Explains Leach: "I always thought people needed to have a life to report on everybody else's. I often felt that if we were so tied to our desks -- if we couldn't make time for soccer games or Girl Scouts -- then we weren't really in touch."
These days, Leach is something of an expert on trying to have a life. After five years of heading the Beacon, she plans to leave March 1. She was no longer able to "juggle demands of editor, mother, wife, community involvement and more," she wrote in a memo.
The explanation would draw howls if offered by a politician or CEO, but even newsroom cynics concede Leach's words ring legit. She has three daughters under the age of 12. Her husband landed a new job in Cleveland. And her mother isn't well.
"We're so conditioned to be like 'Yeah, right,'" when someone uses the spend-more-time-with-family line, says a former Beacon staffer. "But in her case, I think it's actually true."
The balance between work and home was one of the reasons Leach took the Beacon post five years ago. Raised in the Cleveland suburbs, she bounced around at smaller papers before doing stints at The Arizona Republic, The Phoenix Gazette, and The Cincinnati Enquirer.
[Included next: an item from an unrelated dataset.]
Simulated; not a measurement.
{"formula": "NiMn2Te4", "space_group": "C2/m", "property": "electric field gradients and quadrupole couplings", "method": {"name": "r²SCAN", "program": "our DFT code", "known_error": "In our tests on 74 crystals, none a known magnet or with a U, 83 quadrupole couplings lay typically 10% from the measured ones, but small ones can be far off, and in four salts with nearly degenerate d orbitals Fe's Mössbauer splittings were mostly 1.6 to 3 times too large."}, "notes": ["The gradients are for atoms at rest. Vzz is the tensor's principal value of largest size. A coupling is the size of eQVzz/h, for the isotope's tabulated quadrupole moment Q (Stone, IAEA, INDC(NDS)-0833, 2021). A site's number counts its element's sites in the structure's order.", "Spin–orbit coupling is left out, which can move the gradients at and beside Te. In our tests it moved some heavy elements' by next to nothing, and Bi's in Bi₂Se₃ by over half.", "The gradient at Ni is less sure than the known error says. In our repeats of gradients over 0.3 × 10²¹ V/m² that passed our other checks, our DFT code's and VASP's sizes differed by over a quarter at 17 of 48 sites of Ni and 12 of 44 of Ir, against 4% of all others.", "The gradients are those of the magnetic state, whose order, uneven filling of the orbitals or slight distortion can give a site a gradient or an asymmetry that the structure's symmetry forbids. Where it makes a site's atoms differ, the largest is given. An NQR line leaves out the hyperfine field of that order, which would split it.", "The remaining notes are on the crystal's structure and ground state.", "r²SCAN can give a metal moments that are too large, or that the real one lacks, and can choose the wrong order."], "caution": "Some of these results are doubtful; see the notes after them.", "structure": {"cell": {"a": 13.659, "b": 4.008, "c": 6.949, "beta": 119.26}, "sites": [["Ni", "2a", 0, 0, 0], ["Mn", "4i", 0.2565, 0, 0.2731], ["Te", "4i", 0.1123, 0, 0.4481], ["Te", "4i", 0.3739, 0, 0.0321]], "relaxed_in": "r²SCAN", "starting_structure": "a calculated one from the Alexandria database"}, "values": {"sites": {"Ni": {"Vzz_1e21_V_per_m2": -1.68, "asymmetry": 0.37, "isotope": "61Ni", "quadrupole_coupling_size_MHz": 6.58, "highest_NQR_line_MHz": 3.36}, "Mn": {"Vzz_1e21_V_per_m2": 0.34, "asymmetry": 0.39, "Vzz_axis": "towards a neighbouring Te", "isotope": "55Mn", "quadrupole_coupling_size_MHz": 2.73, "highest_NQR_line_MHz": 0.795}, "Te1": {"Vzz_1e21_V_per_m2": -8.07, "asymmetry": 0.58}, "Te2": {"Vzz_1e21_V_per_m2": -8.91, "asymmetry": 0.17}}}, "ground_state": {"method": "r²SCAN", "program": "our DFT code", "energy_above_hull_meV_per_atom": 85, "magnetic_order": "ferrimagnetic"}, "notes_on_the_results": {"notes": ["By Löwdin's projections, Mn's d orbitals hold 5.49 electrons, and dxy + dx²−y² − (dxz + dyz)/2 − dz² is 0.00, with z along the axis of Vzz. These counts move charge from anions to cations, so they compare only between sites with like neighbours, and to about 0.03 electron. A positive imbalance makes Vzz more positive, but uneven p orbitals, which aren't counted, often outweigh it.", "At Ni, Te1 and Te2, a coarser mesh of k-points may change the gradient by up to a quarter, or by 0.04 × 10²¹ V/m² where it is small.", "The remaining notes are on the crystal's structure and ground state.", "Another structure of this formula, one from Alexandria in space group Fd-3m, lies 17 meV per atom below the crystal."]}, "run_times": {"this_property": ["Our DFT code, r²SCAN single point with electric field gradients, 2 runs (7 atoms, spin-polarised): 48 s (1,152 k-points) and 1.7 min (2,400 k-points) on 16 vCPUs (AMD EPYC).", "Our DFT code, r²SCAN single point (7 atoms, 560 k-points, spin-polarised): 30 s on 16 vCPUs (AMD EPYC).", "Together these used 48 vCPU-minutes."]}}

Like many in the biz, Leach had long admired the Beacon, with its fat budgets, big news hole, and prodigious reputation. The paper had won three Pulitzers in three decades; it had been named best newspaper in Ohio nine times over one 14-year stretch. Staffers were well paid and content; ambitious work was expected.
"It is a dream job," says Leach. "How often do you get a chance to be the editor of a paper like the Beacon?"
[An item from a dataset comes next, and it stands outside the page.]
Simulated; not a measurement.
{"formula": "CaRhIrO6", "space_group": "P-31c", "property": "band gap", "method": {"name": "HSE06, without phonons or spin–orbit coupling", "program": "dft", "known_error": "In our one test on a magnet of a 4d or 5d metal HSE06's gap was about 2 eV wider than the measured one, and in 44 magnetic insulators of 3d metals it missed by 0.7 eV on average."}, "notes": ["Whether the gap is direct is judged in the zone of the magnetic cell, which is twice as large as the crystal's primitive cell and folds its bands.", "Spin–orbit coupling, which is left out, may change this gap.", "The remaining notes are on the crystal's structure and ground state.", "The magnetic orders were compared without spin–orbit coupling, which is strong on Rh and Ir, and can change which is lowest.", "r²SCAN can choose the wrong magnetic order, or give one to a crystal that really has none."], "caution": "Some of these results are doubtful; see the notes after them.", "values": {"band_gap_eV": 0.85, "gap_type": "indirect", "least_direct_gap_eV": 0.88, "band_gap_with_spin_orbit_eV": null}, "structure": {"cell": {"a": 5.173, "c": 9.9}, "sites": [["Ca", "2b", 0, 0, 0], ["Rh", "2c", "1/3", "2/3", 0.25], ["Ir", "2d", "2/3", "1/3", 0.25], ["O", "12i", 0.0049, 0.3684, 0.644]], "relaxed_in": "r²SCAN", "starting_structure": "a calculated one from the Alexandria database"}, "ground_state": {"method": "r²SCAN", "program": "dft", "energy_above_hull_meV_per_atom": 38, "band_gap_eV": 0.24, "band_gap_with_spin_orbit_eV": 0.18, "magnetic_order": "antiferromagnetic", "kind_of_order_is_decided_in_this_method": false}, "notes_on_the_results": {"notes": ["HSE06 can hold up moments and open a false gap in a compound of a 4d or 5d metal that is really a metal, as many ruthenates and molybdates are.", "HSE06 with spin–orbit coupling isn't set up here for magnets. The change that the coupling makes in r²SCAN would leave a gap of 0.79 eV, but what it does to this partly filled shell there needn't hold in HSE06.", "The remaining notes are on the crystal's structure and ground state.", "The magnetic order is undecided, since the states that were compared may fill their orbitals differently.", "In its magnetic order, a distortion strains the crystal by up to 1.1% and shifts atoms by up to 0.02 Å, which is averaged out in the structure that is given.", "The ground state's band edges weren't searched for again with spin–orbit coupling, so its gap with that may be too wide."]}, "run_times": {"this_property": ["HSE06 single point with band energies, 4 runs (36 atoms, 16 k-points, spin-polarised): from 91 s (bands at 9 k-points) to 2.2 min (bands at 17 k-points) on 16 vCPUs (AMD EPYC), summing to 7.5 min.", "PBEsol+U single point, 8 runs (36 atoms, 6 k-points, spin-polarised): 17 to 30 s each on 4 vCPUs (AMD EPYC), summing to 3.1 min.", "PBEsol+U search for the lowest filling of the orbitals (36 atoms, 6 k-points, spin-polarised, light settings): 2.8 min on 4 vCPUs (AMD EPYC).", "Together these used 2.4 vCPU-hours."]}}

Despite the weight of the paper's history, Leach didn't wait long to apply her stamp. She established an "Akron Touchstones" beat, covering all the things that made the city unique, like the Soap Box Derby. She anointed a public editor to vet complaints and probe mistakes. She pushed coverage of children's issues. She went hard-ass for open records.
"She believed that readers find newspapers difficult to navigate, difficult to know who to talk to, and somewhat intimidating," says Needs. "She wanted to lower those barriers."
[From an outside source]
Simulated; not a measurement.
{"formula": "TaIrGa", "space_group": "P-6m2", "property": "plasma frequency and Fermi velocity", "method": {"name": "r²SCAN", "program": "The DFT code and BoltzTraP2 26.3.1", "known_error": "In our tests on 28 metals, its plasma frequencies missed the measured ones by 13% in the median and were mostly too high, most of all in the magnets Fe and FeSn, at 1.7 and 2.6 times the measured."}, "notes": ["BoltzTraP2 interpolated the bands from 324 irreducible k-points. The sums over the Fermi surface are at 300 K, without spin–orbit coupling. The plasma frequency is Drude's, unscreened. All electrons are taken to have one mean free path λ, which isn't calculated. Correlations that make electrons heavier are left out."], "values": {"plasma_frequency_eV": 5.98, "rms_fermi_velocity_1e5_m_per_s": 7.72, "resistivity_times_mean_free_path_1e-16_ohm_m2": 10.7, "lowest_plasma_frequency_eV": 4.97, "highest_plasma_frequency_eV": 7.61, "resistivity_times_mean_free_path_along_best_axis_1e-16_ohm_m2": 6.33, "resistivity_times_mean_free_path_along_worst_axis_1e-16_ohm_m2": 16.5}, "structure": {"cell": {"a": 4.321, "c": 2.845}, "sites": [["Ta", "1a", 0, 0, 0], ["Ir", "1d", "1/3", "2/3", 0.5], ["Ga", "1f", "2/3", "1/3", 0.5]], "relaxed_in": "r²SCAN", "starting_structure": "a calculated one from the Alexandria database"}, "ground_state": {"method": "r²SCAN", "program": "dft", "energy_above_hull_meV_per_atom": 28, "magnetic_order": "none"}, "notes_on_the_results": {"notes": ["The plasma frequency is 4.97 eV in the ab plane and 7.61 along c, with a root mean square of 5.98. On their own k-mesh, these sums have 0.35 states per eV and atom at the Fermi level.", "The resistivity times λ is 16.5 × 10⁻¹⁶ Ω m² in the ab plane and 6.33 along c, with a harmonic mean of 10.7.", "The remaining notes are on the crystal's structure and ground state.", "The crystal lies 28 meV per atom above another structure of this formula, one from OQMD in space group P-62m."]}, "run_times": {"this_property": ["r²SCAN single point with band energies, 3 runs (3 atoms, 1,134 k-points): from 9 s (bands at 144 k-points) to 13 s (bands at 320 k-points) on 4 vCPUs (AMD EPYC), summing to 31 s.", "BoltzTraP2, band interpolation and Boltzmann transport, 2 runs (3 atoms, 4 bands): 11 s (324 irreducible k-points) and 12 s (144 irreducible k-points) on 4 vCPUs (AMD EPYC).", "Together these used 3.6 vCPU-minutes."]}}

Not everyone joined the parade. Her down-home demeanor -- diametrically opposed to her Sphinx-like predecessor, Dale Allen -- turned off some staffers. Others worried that she was putting less emphasis on the hard news that had brought the paper its glory, especially after some of her most aggressive lieutenants left for other shops. When Leach announced she was leaving, it didn't go unnoticed that she mostly talked about "soft" things like children's issues and community involvement.
"It wasn't stuff like how we ripped into the state budget crisis," says one reporter. "We were doing those things, but they were in spite of her, not because of her."
Yet even her detractors concede Leach was put in an impossible position: to maintain the Beacon's quality with dwindling resources. Throughout the 1990s, parent company Knight-Ridder had been squeezing its papers for higher and higher profit margins. By 2000, Leach's dream job became a nightmare. The paper killed popular sections and shut down suburban bureaus. It trimmed its Columbus office and slashed travel expenses -- even though it maintained profit margins of 20-plus percent.
By the spring of 2001, when layoffs began, the Beacon had become the poster child of profit-margin journalism -- a once great paper gutted to appease the demands of Wall Street.
"It was the kind of stuff that was happening at papers all over the county, but it was happening all at once at the Beacon," says columnist David Giffels. "It's like they decided to rip the Band-Aid in one stroke."
Leach did what she could to lessen the blow. She made calls, pulled strings, tried to open doors for the newly laid-off. She attempted to convince those still standing that the paper remained capable of quality work. "It was very hard for her too," says Stephanie Warsmith, who leads the reporter's union. "She did everything she could."